Michael [Jason Patric] and his brother Sam [Corey Haim] are forced to move Santa Carla with their mother, and swiftly learn that it well dserves its title as "Murder Capital Of The World". As Michael is taken in by a local gang of vampires, he needs his brother's help to prevent his full transformation. And the only way to save him is to take down the leader...
The film is a horror comedy with a good premise, but the execution is somewhat flawed. There are a number of excellent scenes, especially the vampire's-eye-view shots of attacks, littered throughout the film. The graceful swooping camera produces a very eerie effect. The railroad bridge sequence is an interesting portrayal of a night out for a vampire gang. The closing sequence degenerates somewhat into a parade of different methods of killing a vampire, although the garlic/holy water bathtub is impressive.
While Kiefer Sutherland's David remains charismatic throughout, Michael's interaction with both the humans and vampires of the film is strained and dull. In fact it is the dark humour that keeps the plot rolling, "You wait till Mom finds out!" screams Sam on discovering that his brother is a vampire. Standing out however are the Frog brothers, Edgar [Corey Feldman] and Alan, who run the comic book store and happen to be vampire hunters in their spare time. They are superbly characterised and brilliantly overplayed (and, of course, utterly inept). Barnard Hughes as the boys' grandfather is also engaging, despite his limited screen time.

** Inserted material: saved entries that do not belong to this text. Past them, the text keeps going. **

Relaxed structures from a DFT study of NH2 adsorbed on α-cristobalite SiO2(101) with 2.4 OSiMe3 and 2.4 OH per nm²

They can include metastable forms and reference structures, such as a clean host or a free molecule. Learned potentials proposed many of the starting structures, and made any amorphous part.

A slab (C12H50NO64Si36, net moment 1 μB), relaxed in r2SCAN+rVV10 with the first 40 atoms held:
163
Lattice="12.8567 0 0 -2.0524 12.6918 0 0 0 29" pbc="T T F"
H 7.08 2.814 5
H 3.353 5.987 5
H -0.375 9.16 5
H 8.755 12.333 5
H 1.73 0.184 5.474
H 10.859 3.357 5.474
H 7.132 6.53 5.474
H 3.405 9.703 5.474
O 5.86 1.102 6.332
O 2.133 4.275 6.332
O 11.262 7.448 6.332
O 7.535 10.621 6.332
Si 6.589 2.542 6.355
Si 2.862 5.715 6.355
Si -0.866 8.888 6.355
Si 8.264 12.061 6.355
Si 2.254 0.294 6.843
O 9.267 0.518 6.773
Si 11.383 3.467 6.843
O 5.539 3.691 6.773
Si 7.656 6.64 6.843
O 1.812 6.864 6.773
Si 3.929 9.813 6.843
O 10.941 10.037 6.773
O 0 2.816 6.898
O 9.129 5.989 6.898
O 5.402 9.162 6.898
O 1.675 12.335 6.898
Si 5.232 0.017 7.345
O 2.383 1.84 7.29
Si 1.505 3.19 7.345
O 11.512 5.013 7.29
Si 10.634 6.363 7.345
O 7.785 8.186 7.29
Si 6.907 9.536 7.345
O 4.058 11.358 7.29
O 7.806 2.577 7.414
O 4.078 5.75 7.414
O 0.351 8.923 7.414
O 9.48 12.096 7.414
Si 9.104 1.723 7.834
Si 5.376 4.89 7.846
Si 1.651 8.067 7.841
O 10.411 2.671 7.866
O 6.681 5.843 7.866
O 2.955 9.02 7.865
Si 10.777 11.236 7.851
O -0.773 12.188 7.866
O 5.284 0.65 8.829
O 1.532 3.806 8.846
O 10.674 7 8.83
O 6.92 10.134 8.855
O 8.883 1.123 9.309
O 5.173 4.275 9.323
O 1.458 7.475 9.327
O 10.568 10.651 9.342
O 9.541 5.107 10.216
O 2.074 11.448 10.21
Si 4.809 0.221 10.306
O 0.44 1.92 10.283
Si 1.097 3.395 10.347
Si 10.21 6.577 10.317
O 5.829 8.256 10.32
Si 6.476 9.732 10.361
O 11.072 0.569 10.687
O 7.351 3.723 10.742
Si 9.585 1.185 10.756
O 3.701 1.263 10.844
Si 5.853 4.325 10.788
O 3.62 6.936 10.781
Si 2.13 7.542 10.794
O -0.14 10.108 10.78
Si -1.643 10.696 10.824
O 0.001 4.429 10.933
O 9.117 7.624 10.873
O 5.386 10.786 10.929
O 6.056 0.259 11.325
Si 12.535 0.905 11.291
O 9.703 2.706 11.305
O 2.364 3.446 11.347
Si 8.846 4.075 11.253
O 5.952 5.841 11.331
O 11.476 6.608 11.314
O 2.189 9.065 11.345
Si 1.362 10.446 11.263
Si 5.11 7.228 11.353
O 7.742 9.795 11.364
O -1.549 12.213 11.388
O 8.677 0.312 11.751
Si 3.609 2.537 11.837
O 4.959 3.423 11.784
O 1.223 6.652 11.778
O 10.322 9.795 11.818
Si 5.281 12.109 11.849
Si -0.119 5.756 11.852
Si 8.98 8.892 11.875
O 12.461 1.516 12.792
O 8.88 4.674 12.76
O 1.408 11.09 12.764
H 12.091 2.397 12.905
H 8.348 5.455 12.944
O 5.143 7.75 12.865
H 1.083 11.989 12.885
O 3.378 1.981 13.33
H 4.461 8.335 13.298
O -0.321 5.358 13.399
O 8.75 8.365 13.37
O 5.103 11.778 13.417
H -0.011 8.434 13.545
H 7.611 2.252 13.552
H 11.136 8.15 13.87
H 2.804 10.053 13.865
H 5.976 1.796 14.024
H 3.796 4.939 14.218
H 6.698 6.181 14.214
N 3.432 9.322 14.216
H 6.193 9.673 14.224
C 7.019 1.788 14.345
C -0.72 8.06 14.289
H 9.897 0.98 14.391
H 0.897 3.542 14.44
H 7.889 11.917 14.352
Si 7.62 0.059 14.694
H 5.196 3.996 14.721
H 2.171 6.781 14.681
Si -0.256 6.32 14.762
C 9.485 0.081 14.853
Si 3.164 2.617 14.855
C 4.146 4.198 14.942
Si 8.062 8.144 14.858
H 0.83 1.887 15.045
H 8.211 5.639 14.995
C 7.427 6.399 15
C 1.345 2.844 15.149
C 6.675 9.343 15.143
H 7.112 2.427 15.229
H -0.657 8.725 15.155
H 3.466 9.435 15.231
C 1.475 6.413 15.441
H 10.44 5.447 15.588
H 7.044 10.218 15.677
H 1.849 5.461 15.813
H 5.911 8.868 15.765
H 9.804 0.067 15.899
H 3.406 0.374 15.866
H 4.093 4.657 15.932
C 11.461 5.487 15.973
H 6.895 6.299 15.951
H 9.755 9.487 16.049
H 3.671 11.903 16.035
H 4.88 1.32 16.103
C 3.793 1.373 16.086
H 11.793 4.457 16.125
H 1.164 3.219 16.16
H 10.154 7.772 16.19
C 9.334 8.486 16.175
C 4.738 12.051 16.211
H 1.488 7.125 16.272
H 5.172 11.096 16.505
H 11.444 5.981 16.946
H 6.89 0.045 17.057
H 3.456 1.639 17.091
H 8.844 8.456 17.152

A slab (C12H50NO64Si36, net moment 1 μB), relaxed in r2SCAN+rVV10 with the first 40 atoms held:
163
Lattice="12.8567 0 0 -2.0524 12.6918 0 0 0 29" pbc="T T F"
H 7.08 2.814 5
H 3.353 5.987 5
H -0.375 9.16 5
H 8.755 12.333 5
H 1.73 0.184 5.474
H 10.859 3.357 5.474
H 7.132 6.53 5.474
H 3.405 9.703 5.474
O 5.86 1.102 6.332
O 2.133 4.275 6.332
O 11.262 7.448 6.332
O 7.535 10.621 6.332
Si 6.589 2.542 6.355
Si 2.862 5.715 6.355
Si -0.866 8.888 6.355
Si 8.264 12.061 6.355
Si 2.254 0.294 6.843
O 9.267 0.518 6.773
Si 11.383 3.467 6.843
O 5.539 3.691 6.773
Si 7.656 6.64 6.843
O 1.812 6.864 6.773
Si 3.929 9.813 6.843
O 10.941 10.037 6.773
O 0 2.816 6.898
O 9.129 5.989 6.898
O 5.402 9.162 6.898
O 1.675 12.335 6.898
Si 5.232 0.017 7.345
O 2.383 1.84 7.29
Si 1.505 3.19 7.345
O 11.512 5.013 7.29
Si 10.634 6.363 7.345
O 7.785 8.186 7.29
Si 6.907 9.536 7.345
O 4.058 11.358 7.29
O 7.806 2.577 7.414
O 4.078 5.75 7.414
O 0.351 8.923 7.414
O 9.48 12.096 7.414
Si 9.106 1.721 7.839
Si 5.375 4.892 7.844
Si 1.648 8.07 7.836
O 10.408 2.676 7.866
O 6.682 5.842 7.867
O 2.958 9.015 7.865
Si 10.777 11.234 7.851
O -0.774 12.188 7.865
O 5.284 0.637 8.837
O 10.688 7.006 8.826
O 6.947 10.151 8.845
O 1.498 3.789 8.859
O 8.917 1.114 9.317
O 5.155 4.302 9.329
O 1.427 7.486 9.319
O 10.58 10.613 9.328
O 9.606 5.081 10.205
O 2.091 11.418 10.21
Si 4.824 0.189 10.318
Si 10.251 6.562 10.312
O 5.879 8.227 10.25
Si 6.511 9.712 10.335
O 0.467 1.903 10.355
Si 1.109 3.379 10.381
O 7.359 3.778 10.681
O 3.633 6.932 10.654
O 11.1 0.583 10.755
Si 9.603 1.165 10.776
Si 5.849 4.332 10.786
Si 2.144 7.538 10.759
O -0.11 10.049 10.762
Si -1.609 10.657 10.802
O 3.726 1.227 10.882
O 9.134 7.577 10.882
O 5.396 10.727 10.917
O 0.032 4.409 11.021
Si 8.849 4.076 11.22
O 6.085 0.213 11.325
O 9.651 2.686 11.335
O 2.423 3.45 11.323
O 11.518 6.606 11.305
Si 5.1 7.231 11.261
O 2.236 9.046 11.348
O 7.764 9.759 11.349
Si 1.381 10.42 11.274
O -1.498 12.171 11.339
Si 12.579 0.871 11.369
O 5.91 5.838 11.383
O 8.698 0.257 11.746
Si 3.639 2.523 11.845
O 5.008 3.385 11.777
O 1.278 6.632 11.761
O 10.345 9.761 11.8
Si 5.305 12.053 11.843
Si -0.082 5.769 11.884
Si 9.005 8.862 11.865
O 8.846 4.703 12.727
O 5.027 7.843 12.762
O 1.405 11.063 12.765
O 12.579 1.37 12.885
H 8.456 5.574 12.855
H 4.656 8.723 12.878
H 0.991 11.923 12.891
H 11.957 2.039 13.286
H 0.061 8.619 13.288
O 3.41 2.021 13.354
O 8.746 8.323 13.351
O 5.143 11.641 13.39
O -0.29 5.525 13.469
H 7.746 2.068 13.688
H 11.276 8.336 13.85
H 10.257 3.743 13.866
H 6.041 1.705 13.954
C -0.534 8.301 14.146
N 11.027 3.14 14.172
H 4.043 4.973 14.163
H 2.432 6.923 14.236
H 9.917 0.15 14.319
C 7.037 1.626 14.393
H 1.028 3.731 14.393
H 6.379 9.782 14.457
H 5.373 3.942 14.685
Si 0.015 6.617 14.703
H 7.231 5.938 14.766
Si 5.45 12.549 14.758
Si 3.251 2.712 14.859
C 4.341 4.226 14.902
Si 8.235 8.192 14.919
H -0.378 9.046 14.931
H 0.893 2.135 15.12
H 11.305 3.473 15.097
H 8.963 5.794 15.099
C 1.826 6.697 15.116
H 5.773 8.246 15.065
C 1.454 3.072 15.15
C 6.571 8.981 15.171
C 7.267 12.512 15.174
H 7.059 2.236 15.301
C 8.068 6.378 15.316
H 7.621 11.527 15.477
H 2.195 5.771 15.555
H 9.73 10.02 15.67
H 1.989 7.499 15.842
H 3.366 11.728 15.784
H 4.324 4.708 15.883
H 3.299 0.512 15.981
H 9.521 0.512 15.997
H 10.868 5.92 16.028
C 9.486 9.016 16.028
H 4.872 1.303 16.116
C 3.797 1.473 16.132
H 1.31 3.53 16.133
H 10.417 8.455 16.097
C 4.41 11.784 16.097
C -0.916 6.01 16.201
H 6.517 9.404 16.177
H 4.747 10.768 16.306
H 7.843 6.259 16.38
H -0.537 5.038 16.526
H -0.775 6.703 17.035
H 9.076 9.112 17.037
H 4.456 12.353 17.029
H 3.53 1.827 17.131

A slab (C12H50NO64Si36, net moment 1 μB), relaxed in r2SCAN+rVV10 with the first 40 atoms held:
163
Lattice="12.8567 0 0 -2.0524 12.6918 0 0 0 29" pbc="T T F"
H 7.08 2.814 5
H 3.353 5.987 5
H -0.375 9.16 5
H 8.755 12.333 5
H 1.73 0.184 5.474
H 10.859 3.357 5.474
H 7.132 6.53 5.474
H 3.405 9.703 5.474
O 5.86 1.102 6.332
O 2.133 4.275 6.332
O 11.262 7.448 6.332
O 7.535 10.621 6.332
Si 6.589 2.542 6.355
Si 2.862 5.715 6.355
Si -0.866 8.888 6.355
Si 8.264 12.061 6.355
Si 2.254 0.294 6.843
O 9.267 0.518 6.773
Si 11.383 3.467 6.843
O 5.539 3.691 6.773
Si 7.656 6.64 6.843
O 1.812 6.864 6.773
Si 3.929 9.813 6.843
O 10.941 10.037 6.773
O 0 2.816 6.898
O 9.129 5.989 6.898
O 5.402 9.162 6.898
O 1.675 12.335 6.898
Si 5.232 0.017 7.345
O 2.383 1.84 7.29
Si 1.505 3.19 7.345
O 11.512 5.013 7.29
Si 10.634 6.363 7.345
O 7.785 8.186 7.29
Si 6.907 9.536 7.345
O 4.058 11.358 7.29
O 7.806 2.577 7.414
O 4.078 5.75 7.414
O 0.351 8.923 7.414
O 9.48 12.096 7.414
Si 9.104 1.724 7.83
Si 5.376 4.89 7.85
Si 1.648 8.069 7.839
O 10.411 2.672 7.866
O 6.681 5.844 7.866
O 2.957 9.015 7.866
Si 10.778 11.234 7.856
O -0.774 12.189 7.865
O 5.295 0.624 8.838
O 1.534 3.805 8.846
O 10.672 7.001 8.83
O 6.923 10.15 8.849
O 8.876 1.126 9.302
O 5.18 4.295 9.339
O 1.422 7.484 9.321
O 10.585 10.642 9.348
O 9.549 5.092 10.2
Si 4.82 0.204 10.32
O 0.467 1.893 10.273
Si 1.103 3.376 10.344
Si 10.217 6.563 10.315
O 5.83 8.252 10.274
Si 6.48 9.73 10.346
O 2.084 11.431 10.254
O 11.079 0.579 10.66
Si 9.589 1.183 10.742
O 3.604 6.927 10.697
O 3.723 1.27 10.826
O 7.346 3.758 10.778
Si 5.84 4.336 10.815
Si 2.11 7.528 10.778
O -0.129 10.098 10.815
Si -1.635 10.678 10.838
O -0.01 4.393 10.932
O 9.117 7.595 10.889
O 5.38 10.757 10.943
O 6.069 0.245 11.342
Si 12.539 0.896 11.283
O 9.689 2.697 11.307
O 2.368 3.439 11.345
Si 8.856 4.08 11.259
O 11.485 6.586 11.309
Si 5.077 7.236 11.284
O 7.741 9.773 11.35
Si 1.373 10.431 11.318
O 5.907 5.854 11.381
O 2.194 9.035 11.368
O -1.566 12.195 11.404
O 8.695 0.286 11.725
Si 3.608 2.525 11.841
O 4.952 3.426 11.808
Si -0.117 5.723 11.85
O 1.232 6.608 11.76
O 10.318 9.769 11.82
Si 8.974 8.872 11.879
Si 5.298 12.095 11.855
O 12.449 1.522 12.776
O 8.934 4.692 12.758
O 5.026 7.83 12.795
O 1.428 11.047 12.816
H 12.099 2.412 12.88
H 8.454 5.505 12.941
H 4.588 8.676 12.932
H 1.167 11.962 12.961
O 3.365 1.937 13.311
O -0.316 5.328 13.396
O 8.697 8.351 13.369
O 5.171 11.751 13.421
H 0.027 8.428 13.543
H 7.971 2.252 13.72
H 11.184 8.111 13.894
H 10.109 0.379 14.014
H 6.279 1.852 14.038
H 6.289 9.809 14.246
H 6.762 6.061 14.268
C -0.662 8.035 14.295
C 7.296 1.766 14.428
H 0.985 3.479 14.533
H 2.254 6.612 14.532
H 3.979 4.628 14.658
Si 5.705 12.679 14.701
Si -0.184 6.295 14.753
H 7.917 11.515 14.829
C 7.561 12.546 14.833
Si 3.143 2.313 14.915
Si 8.014 8.118 14.862
H 0.736 1.81 15.038
H 8.311 5.618 15.026
C 7.492 6.338 15.036
C 6.507 9.187 15.114
C 1.348 2.698 15.204
H 5.28 3.558 15.167
H -0.595 8.697 15.162
C 4.222 3.784 15.309
C 1.58 6.331 15.346
H 5.63 8.564 15.302
H 7.35 2.335 15.361
H 0.885 12.659 15.602
H 4.626 0.459 15.704
H 1.913 5.376 15.75
H 10.523 5.481 15.662
H 9.948 0.315 15.768
C 3.6 0.793 15.876
C 11.555 5.512 16.017
H 6.98 6.228 15.997
H 9.641 9.584 16.008
H 6.653 9.848 15.97
N 4.824 12.097 16.049
H 1.687 7.083 16.133
H 10.14 7.896 16.147
H 1.192 3.033 16.233
H 11.871 4.482 16.201
C 9.279 8.563 16.153
H 4.769 11.111 16.247
H 4.082 4.118 16.341
H 4.78 12.645 16.896
H 3.475 0.96 16.95
H 11.574 6.044 16.971
H 8.819 8.511 17.144
H 5.737 2.223 17.402
C 6.425 2.124 18.227
H 7.396 2.592 18.18
H 6.123 1.602 19.122

A slab (C12H50NO64Si36, net moment 1 μB), relaxed in r2SCAN+rVV10 with the first 40 atoms held:
163
Lattice="12.8567 0 0 -2.0524 12.6918 0 0 0 29" pbc="T T F"
H 7.08 2.814 5
H 3.353 5.987 5
H -0.375 9.16 5
H 8.755 12.333 5
H 1.73 0.184 5.474
H 10.859 3.357 5.474
H 7.132 6.53 5.474
H 3.405 9.703 5.474
O 5.86 1.102 6.332
O 2.133 4.275 6.332
O 11.262 7.448 6.332
O 7.535 10.621 6.332
Si 6.589 2.542 6.355
Si 2.862 5.715 6.355
Si -0.866 8.888 6.355
Si 8.264 12.061 6.355
Si 2.254 0.294 6.843
O 9.267 0.518 6.773
Si 11.383 3.467 6.843
O 5.539 3.691 6.773
Si 7.656 6.64 6.843
O 1.812 6.864 6.773
Si 3.929 9.813 6.843
O 10.941 10.037 6.773
O 0 2.816 6.898
O 9.129 5.989 6.898
O 5.402 9.162 6.898
O 1.675 12.335 6.898
Si 5.232 0.017 7.345
O 2.383 1.84 7.29
Si 1.505 3.19 7.345
O 11.512 5.013 7.29
Si 10.634 6.363 7.345
O 7.785 8.186 7.29
Si 6.907 9.536 7.345
O 4.058 11.358 7.29
O 7.806 2.577 7.414
O 4.078 5.75 7.414
O 0.351 8.923 7.414
O 9.48 12.096 7.414
Si 9.104 1.722 7.835
Si 5.376 4.891 7.847
Si 1.648 8.069 7.838
O 10.411 2.671 7.866
O 6.681 5.844 7.866
O 2.957 9.015 7.865
Si 10.777 11.235 7.853
O -0.774 12.188 7.865
O 5.295 0.631 8.838
O 10.68 6.997 8.83
O 6.928 10.149 8.849
O 1.52 3.798 8.852
O 8.883 1.121 9.309
O 5.178 4.296 9.334
O 1.426 7.488 9.323
O 10.578 10.639 9.342
O 9.632 5.047 10.213
O 2.134 11.382 10.204
Si 4.851 0.163 10.315
O 0.499 1.87 10.294
Si 10.265 6.532 10.318
O 5.905 8.198 10.256
Si 6.522 9.69 10.345
Si 1.132 3.355 10.36
O 3.64 6.942 10.648
O 11.098 0.575 10.655
O 7.38 3.773 10.717
Si 9.598 1.15 10.751
Si 5.863 4.312 10.798
Si 2.14 7.516 10.768
O -0.109 10.094 10.76
Si -1.621 10.66 10.822
O 3.738 1.183 10.88
O 9.151 7.538 10.91
O 0.033 4.351 11.005
O 5.405 10.676 10.978
O 6.112 0.188 11.319
Si 12.556 0.875 11.293
O 9.671 2.655 11.345
O 2.432 3.406 11.316
Si 8.878 4.06 11.256
O 11.554 6.58 11.283
Si 5.106 7.217 11.267
O 7.795 9.74 11.331
Si 1.389 10.414 11.27
O 5.894 5.815 11.407
O 2.199 9.018 11.381
O -1.555 12.168 11.408
O 8.73 0.211 11.722
Si 3.651 2.482 11.841
O 5.016 3.346 11.77
O 1.299 6.568 11.751
O 10.363 9.725 11.804
Si -0.07 5.717 11.873
Si 9.017 8.833 11.877
Si 5.324 12.033 11.865
O 12.464 1.482 12.793
O 8.912 4.677 12.753
O 5.031 7.845 12.763
O 1.427 11.079 12.754
H 12.098 2.364 12.911
H 8.488 5.526 12.909
H 4.707 8.748 12.851
H 1.078 11.968 12.877
O 3.408 1.959 13.339
O -0.289 5.405 13.434
O 8.74 8.325 13.367
H 0.104 8.482 13.397
O 5.166 11.69 13.43
H 7.816 2.148 13.598
H 11.279 8.245 13.865
H 6.135 1.753 13.957
H 10.042 0.24 14.112
H 3.957 4.893 14.204
C -0.549 8.157 14.212
C 7.154 1.706 14.347
H 0.993 3.593 14.441
H 2.352 6.713 14.427
H 6.387 9.826 14.409
H 2.27 10.049 14.444
H 6.989 5.99 14.524
H 5.317 3.896 14.72
Si -0.082 6.436 14.742
Si 5.605 12.646 14.74
Si 3.233 2.603 14.868
C 4.276 4.147 14.936
Si 8.155 8.131 14.906
H -0.401 8.863 15.033
C 7.45 12.582 14.994
H 0.88 1.951 15.078
H 8.64 5.655 15.081
H 5.716 8.352 15.107
H 7.207 2.34 15.236
C 1.424 2.896 15.162
C 7.79 6.327 15.191
C 6.554 9.049 15.154
H 3.492 9.313 15.202
H 7.804 11.577 15.232
C 1.697 6.48 15.271
N 2.547 9.681 15.363
H 2.034 5.546 15.717
H 9.779 0.541 15.829
H 10.654 5.736 15.823
H 3.415 0.356 15.894
H 4.241 4.619 15.921
H 9.7 9.809 15.859
H 1.822 7.279 16.008
H 3.658 11.802 16.037
C 3.843 1.343 16.086
H 4.928 1.25 16.063
C 11.71 5.742 16.098
H 10.337 8.186 16.11
C 9.424 8.779 16.101
H 6.555 9.518 16.14
H 1.255 3.295 16.165
H 7.411 6.21 16.211
C 4.716 11.985 16.232
H 12.003 4.711 16.309
H 5.15 11.044 16.57
H 11.816 6.317 17.021
H 6.836 0.002 17.061
H 3.558 1.631 17.101
H 9.011 8.774 17.113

It is intended as a fun film, as sequences like "death by stero" serve to ensure (the effect apparently took 2 weeks to produce, lasting only 10 seconds on film!), but the horror side is sadly lacking. It never develops much depth in the areas it wishes to address through Michael, as the character remains wooden and boring, especially next to Sam and the Frog brothers. It does, however, remain good fun.
DVD FEATURES: very lacking, including only the Theatrical Trailer, and a small set of text infomation snippets.